Look at all the user reviews of Diablo 3 - most of them are negative. Why? Is it because the game sucks?
Not at all! It’s because people can’t log in to their battle.net accounts to authenticate that they are valid users. Now, this post isn’t about the crappiness of DRM in gaming. The point that I’m trying to show is how critical solid operations are to the user experience of your product. In the world of the internet, all consumer facing applications need to be able to handle web-scale user loads. The fact that no one can log in to play a single player game on LAUNCH DAY is absolutely ridiculous - there’s nothing that special happening on the server side of Diablo 3 that is different from how Google and Facebook run their servers. Look at companies like Etsy or Facebook - they have zero downtime and deploy new versions of they applications multiple times per day. How many times per week do MMOs have to go down so the ops teams can deploy new versions of their code?

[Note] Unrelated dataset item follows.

Simulation summary

At the DFT-PBEsol level, HfTaSi [Ima2, #46] shows a lattice constant a of 5.106 Å, a lattice constant b of 6.299 Å, a lattice constant c of 6.288 Å, a density of 12.73 g/cm³ and a mean distance to the nearest neighbour of 2.638 Å.
According to DFT-PBEsol, D022 VAl3 [I4/mmm, #139] (ε_[110] = -2.4%, uniaxial) has a lattice constant a of 3.696 Å, a lattice constant c of 8.279 Å, a density of 3.873 g/cm³, a mean distance to the nearest neighbour of 2.580 Å, a shortest distance from V to its first shell of neighbours of 2.580 Å and a longest distance from V to its first shell of neighbours of 2.775 Å. Experiment gives unstrained VAl3 (tetragonal, I4/mmm) a = 3.78, c = 8.322 Å.
At the DFT-PBEsol level, B2 YCu shows a lattice constant a of 3.428 Å, a density of 6.287 g/cm³ and a mean distance to the nearest neighbour of 2.968 Å. As measured, it has a = 3.477 Å (300 K).
According to DFT-PBEsol, Ti2HfCN2 [P3m1, #156] has a lattice constant a of 3.081 Å, a lattice constant c of 7.493 Å, a density of 8.473 g/cm³ and a mean distance to the nearest neighbour of 2.151 Å.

The reason I’m so fascinated about this problem goes back to some amazing conversations I had with Seth Thomas and Jerry Chen at Devopsdays Austin back in April. Both of them are/were release engineers for the gaming industry and when I compare their stories to the stories of people in web ops, it’s astounding. What I learned is that the ops groups at gaming companies are inexperienced, lack investment, and very inclusive to how their operations work. On top of this, I am going to guess that the gaming industry doesn’t get much talent in the space of release and operations engineering - most of its workforce enters with experience in 3D technologies and/or networking. It is amazing (in a bad way) that situations like the Diablo 3 launch occur even though these web scale issues were solved years ago by companies like Google, Amazon, Flickr, and others.